In an attempt to divert attention away from the Ashcroft scandal, the Conservatives and their allies in the media are today attacking Labour's financial links with the trade union movement, most notably Unite.
It's no secret that Labour has become increasingly reliant on the trade unions for money as donations from rich commercial interests and individuals, who bankrolled the party throughout the Blair years, have dried up. I first reported on this back in January and predicted that Labour's financial dependence on the unions would become a campaign issue.
The brothers were responsible for 64 per cent (£9.8m) of all donations to the party last year, with Unite, Britain's biggest union, accounting for 25 per cent (£3.6m). By contrast, when Tony Blair became Labour leader in 1994, the unions accounted for less than a third of all donations.
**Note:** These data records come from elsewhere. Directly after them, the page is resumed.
Formula & Space group & Case & Theory & Remark & Result & experiment \\
\hline
GaGd & Cmcm & +0.5% biaxial strain in the (001) plane & DFT (PBEsol) & - & d$_{max}$ from Gd to its first coordination shell 3.176 Å; strain component in the direction normal to (001) -0.398 % & - \\
w-AlN & - & - & r2SCAN meta-GGA & - & bulk modulus 212 GPa & bulk modulus = 220 GPa (wurtzite) \\
La$_{2}$O$_{6}$SnTi & R$\bar{3}$ & - & r2SCAN0 & - & calculated lowest direct bandgap 3.179 eV & - \\
Al$_{3}$As$_{2}$P & P3m1 & - & DFT-LDA & without LO-TO splitting & highest phonon wavenumber at q = 0 (without LO–TO splitting) 435 cm^-1 & - \\
GeO$_{4}$Si & Cmmm & - & SCAN & - & atomic volume 8.6 Å³/atom & - \\
BiFeO3 & R3m & - & DFT (PBEsol) & - & E$_{f}$ -1.24 eV atom⁻¹ & - \\
C$_{5}$NbTa$_{2}$V$_{2}$ & Cm & +1.2% shear strain between [100] and [010] & DFT (PBE) & - & calculated bandgap 0.00 eV & - \\
CdCl$_{6}$Ge & - & free-standing 2D crystal & MACE-MPA-0 (machine-learned potential) & - & lowest ω$_{opt}$(Γ) (< 0 if imaginary) 50.13 cm^-1 & - \\
beta-Si3N4 & P63/m & started as P63/m & DFT (PBE) & - & G$_{H}$ 120.5 GPa; Young's modulus E in the Hill approximation 308.4 GPa; elastic stiffness constant C$_{11}$ 401.6 GPa; elastic stiffness constant C$_{12}$ 180.2 GPa; elastic stiffness constant C$_{13}$ 102.4 GPa & shear modulus = 123 GPa (β), Young's modulus = 310 GPa (ceramic, hot-pressed, Si3N4 > 95%), C11 = 433 GPa (β, single crystal), C12 = 195 GPa (β, single crystal), C13 = 120 GPa (β) \\
AgGaTe$_{2}$ & I$\bar{4}$2d & - & DFT (PBEsol) & - & cell length a 6.271 Å; cell parameter along the c axis 12.14 Å; ρ 6.024 g/cm^3; average nearest-neighbour interatomic distance 2.662 Å & a = 6.301, c = 11.96 Å (chalcopyrite, 298 K), density = 6.05 g/cm³ (chalcopyrite, X-ray) \\
beta-quartz GeO$_{2}$ & P6$_{2}$22 & - & r2SCAN meta-GGA & doubtful & hole effective mass (harmonic mean over directions) 3.520 m0 & - \\
S$_{3}$Zr & P2$_{1}$/m & on the lattice of ZrSe3 & r2SCAN+D3(BJ) & - & calculated bandgap 1.63 eV & unstrained S3Zr (monoclinic, P21/m): optical gap = 2.17 eV (single crystal, optical transmission) \\
Hf2TaSe6 & P-3m1 & - & vdW-DF & - & E$_{f}$ -1.17 eV atom⁻¹ & - \\
Cd$_{4}$HgSe$_{2}$Te$_{3}$ & Imm2 & +1% biaxial strain in the (100) plane & DFT (PBEsol) & - & cell length a 4.461 Å; lattice parameter b 4.549 Å; cell parameter along the c axis 31.67 Å; ρ 6.154 g/cm^3; average nearest-neighbour interatomic distance 2.739 Å; distance from mercury to the closest atom in its first coordination shell 2.814 Å & - \\
MgZn$_{2}$ & C2/m & - & DFT (PBE) & - & electronic DOS in a window of about ±0.2 eV centered on the Fermi energy 0.297 states/eV per atom; ΔE (vs. P63/mmc phase) 86.66 meV atom⁻¹ & - \\
TlTaO4 & Cmc21 & +0.8% biaxial strain in the (001) plane & MACE-MPA-0 (machine-learned potential) & - & atomic volume 14.7 Å³/atom & - \\
BrClK$_{2}$ & R$\bar{3}$m & - & DFT (PBE) & - & E$_{f}$ -1.96 eV atom⁻¹ & - \\
GeHf$_{3}$O$_{8}$ & P$\bar{4}$m2 & - & HSE06 hybrid DFT & - & calculated bandgap 2.49 eV & - \\
As$_{4}$GaIn$_{3}$ & P$\bar{4}$3m & +1.6% uniaxial strain along [111], other dimensions held & DFT (PBE) & - & elastic strain energy 1.831 meV atom⁻¹ & - \\
B3 AlAs & - & +4.5% uniaxial strain along [001], other dimensions held & HSE06@PBE & - & calculated lowest direct bandgap 2.058 eV & unstrained AlAs (F-43m): smallest direct gap = 3.0 eV (approximate) \\
La2NiZnO6 & R-3 & +3% uniaxial strain along [0001], other dimensions held & DFT (PBEsol) & - & average nearest-neighbour interatomic distance 2.012 Å; distance from nickel to the closest atom in its first coordination shell 1.893 Å; d$_{max}$ from Ni to its first coordination shell 1.893 Å & - \\
BaGdSi4 & Immm & +1% biaxial strain in the (010) plane & SevenNet-0 (machine-learned potential) & - & atomic volume 22.7 Å³/atom & - \\
HfO$_{9}$Pb$_{3}$Ti$_{2}$ & Pm & - & DFT (PBE) & - & atomic volume 13.6 Å³/atom & - \\
FeMn$_{2}$Si & Fm$\bar{3}$m & - & SevenNet-l3i5 (machine-learned potential) & not the ground state; without LO-TO splitting & highest phonon wavenumber at q = 0 (without LO–TO splitting) 327 cm^-1 & - \\
CHfO$_{6}$Si & P1 & - & SCAN & - & hole effective mass (harmonic mean over directions) 2.696 m0 & - \\
NbReS$_{2}$Se$_{2}$ & P$\bar{6}$m2 & - & DFT (PBEsol) & - & magnetic moment per atom 0.05 μB/atom & - \\
Mg$_{4}$N$_{4}$V & P$\bar{4}$3m & +1.2% biaxial strain in the (001) plane & DFT (PBEsol) & - & calculated bandgap 0.00 eV & - \\
MoS$_{4}$W & - & free-standing 2D crystal, +1% biaxial strain in its plane & DFT (PBEsol) & - & electron affinity 4.37 eV & - \\
Nb$_{3}$O$_{8}$W & P2/m & at 5 GPa & DFT (PBE) & - & cell length a 4.953 Å; lattice parameter b 2.828 Å; cell parameter along the c axis 9.921 Å; ρ 7.058 g/cm^3; average nearest-neighbour interatomic distance 1.996 Å; distance from oxygen to the closest atom in its first coordination shell 1.964 Å & - \\
LiSbZn & P6$_{3}$mc & - & DFT-LDA & - & cell length a 4.328 Å; cell parameter along the c axis 7.004 Å; ρ 5.672 g/cm^3; average nearest-neighbour interatomic distance 2.668 Å; distance from antimony to the closest atom in its first coordination shell 2.631 Å; d$_{max}$ from Sb to its first coordination shell 3.169 Å & a = 4.428, c = 7.154 Å (powder XRD), density = 5.222 g/cm³ (GaGeLi type) \\
CoCuPt & P3m1 & +0.8% biaxial strain in the (0001) plane & MACE-MPA-0 (machine-learned potential) & - & atomic volume 13.4 Å³/atom & - \\
Al$_{2}$GaN$_{4}$Sb & P3m1 & - & DFT-LDA & - & calculated bandgap 0.00 eV & - \\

It's never healthy for a party to become reliant on only a few sources of income, and I'd be surprised if any Labour figure argued otherwise.
But what is unreasonable is for the party's opponents to then suggest that Labour's reliance on the unions is a scandal comparable to that of Lord Ashcroft's donations to the Conservatives.
After reading Rachel Sylvester's column in today's Times, "In the red corner: Labour's answer to Ashcroft", you could be forgiven for assuming that Unite's political director, Charlie Whelan, alone controls his union's donations to Labour.
In fact, the donations are taken from Unite's political fund, to which 1,291,408 members contribute voluntarily. As Will Straw points out, this works out at just under £3 per member per year since March 2007.
There is no comparison to be had between this democratic funding system and the millions the Tories received from Ashcroft, a man who has sat in the legislature for nearly a decade without having the decency to become a full UK taxpayer. The scandal of either Ashcroft misleading the Tories, or the Tories misleading us, does not deserve to end with a whimper.
There are legitimate questions to be asked about Whelan's apparent return to the fold (not a wise move on Gordon Brown's part), but the bogus comparison between the unions and Ashcroft doesn't deserve to be taken seriously.